* **Given text**
[ClusterLabs] Antw: Expected recovery behavior of remote-node guest when corosync ring0 is lost in a passive mode RRP config?

Scott Greenlese swgreenl at us.ibm.com
Tue Mar 7 11:28:57 EST 2017


Ulrich,

Thank you very much for your feedback.

You wrote, "Could it be you forgot "allow-migrate=true" at the resource
level or some migration IP address at the node level?
I only have SLES11 here..."

I know for sure that the pacemaker remote node (zs95kjg110102) I mentioned
below is configured correctly for pacemaker Live Guest Migration.
I can demonstrate this using the 'pcs resource move' CLI :

I will migrate this "remote node" guest (zs95kjg110102) and resource
"zs95kjg110102_res" to another cluster node
(e.g. zs95kjpcs1 / 10.20.93.12) , using the 'pcs1' hostname / IP which is
currently running on zs93kjpcs1 (10.20.93.11):

[root at zs95kj ~]# pcs resource show |grep zs95kjg110102_res
 zs95kjg110102_res      (ocf::heartbeat:VirtualDomain): Started zs93kjpcs1

[root at zs93kj ~]# pcs resource move zs95kjg110102_res zs95kjpcs1

[root at zs93kj ~]# pcs resource show |grep zs95kjg110102_res
 zs95kjg110102_res      (ocf::heartbeat:VirtualDomain): Started zs95kjpcs1

## On zs95kjpcs1,  you can see that the guest is actually running there...

[root at zs95kj ~]# virsh list |grep zs95kjg110102
 63    zs95kjg110102                  running

[root at zs95kj ~]# ping 10.20.110.102
PING 10.20.110.102 (10.20.110.102) 56(84) bytes of data.
64 bytes from 10.20.110.102: icmp_seq=1 ttl=63 time=0.775 ms

So, everything seems set up correctly for live guest migration of this
VirtualDomain resource.

* **What is required**
In the ClusterLabs message, which IP address is given for the cluster node zs95kjpcs1?

* **Raw data**

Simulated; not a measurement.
{"formula": "Ni3RuSi2", "space_group": "Pmc2_1", "property": "orbital make-up of the electronic states", "method": {"name": "r²SCAN, with Löwdin's projections of the states", "program": "our DFT code", "known_error": "In our tests on 61 crystals, our DFT code and VASP agreed within 0.05 eV on a centre and 1 point on a share nine times in ten, but another choice of orbitals often changes a share by 10 to 60% of itself, and typically moves a centre by 0.1 eV, or by 0.3 for an early metal's d and 0.7 for a metal's p."}, "notes": ["Our DFT code projects the states on free atoms' orbitals, made orthogonal by Löwdin's method, and our own script averages over energy, so counts and shares are approximate.", "A shell's centre is the mean energy of the middle 80% of its filled states, over all its element's atoms, and its marks are the means around their 10% and 90% points. Its count includes its share of the bonds, so a formally empty shell has one too.", "Energies are from the Fermi level, and states are counted down to −12 eV, or −17 for Si 3p. A shell may have gaps between its marks, so its centre is a mean and needn't be a level. Weight in a distant band can pull a mark far out, and the centre too.", "Densities of states are of both spins, and are converged to about 5%, except beside narrow peaks and in dips. Those at the Fermi level are averaged over about 0.1 eV, so beside a steep edge they take in its tail.", "The rest of the states lies in shells that aren't named, such as most elements' outer s, or in no orbital, as between the atoms. Most metals' empty p shells aren't projected on, so their neighbours' counts and shares take in part of that weight."], "structure": {"cell": {"a": 3.601, "b": 6.882, "c": 5.538}, "sites": [["Ni", "2a", 0, 0.0732, 0], ["Ni", "2a", 0, 0.3024, 0.3926], ["Ni", "2b", 0.5, 0.1849, 0.6869], ["Ru", "2b", 0.5, 0.4332, 0.0719], ["Si", "2a", 0, 0.374, 0.7901], ["Si", "2b", 0.5, 0.124, 0.2836]], "relaxed_in": "r²SCAN", "starting_structure": "a calculated one from the Alexandria database"}, "values": {"filled_shells": {"Ni 3d": {"electrons_per_atom": 8.9, "centre_eV": -2.17, "lower_mark_eV": -4.2, "upper_mark_eV": -0.7}, "Ru 4d": {"electrons_per_atom": 7.5, "centre_eV": -2.81, "lower_mark_eV": -6.0, "upper_mark_eV": -0.5}, "Si 3p": {"electrons_per_atom": 2.9, "centre_eV": -4.61, "lower_mark_eV": -7.1, "upper_mark_eV": -1.9}}, "states_at_the_fermi_level_per_eV_per_atom": 0.35, "mean_states_per_eV_per_atom_in_ranges_from_the_fermi_level": {"−1.5 to 0 eV": 1.29, "−0.3 to 0 eV": 0.76, "0 to 0.3 eV": 0.32, "0 to 1.5 eV": 0.29}, "shares_at_the_fermi_level_percent": {"Ni 3d": 48, "Ru 4d": 30, "Si 3p": 14, "the rest": 8}, "states_at_the_fermi_level_per_eV_per_atom_of_its_element": {"Ni 3d": 0.34, "Ru 4d": 0.63, "Si 3p": 0.15}}, "ground_state": {"method": "r²SCAN", "program": "our DFT code", "energy_above_hull_meV_per_atom": 0, "magnetic_order": "none"}, "notes_on_the_results": {"notes": ["Within 1.5 eV of the Fermi level the density of states, per eV and atom and averaged over about 0.1 eV, is highest (2.16) at −1.45 eV. It stays above half of that from −2.12 to −0.58 eV, which reaches beyond those 1.5 eV. Within 1.5 eV of the Fermi level it is lowest (0.16) at +1.00 eV."]}, "run_times": {"this_property": ["Our DFT code, r²SCAN single point with density of states (12 atoms, 350 k-points, 2,160-point k-mesh for the density of states): 67 s on 16 vCPUs (AMD EPYC)."]}}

* **Output of the task**
10.20.93.12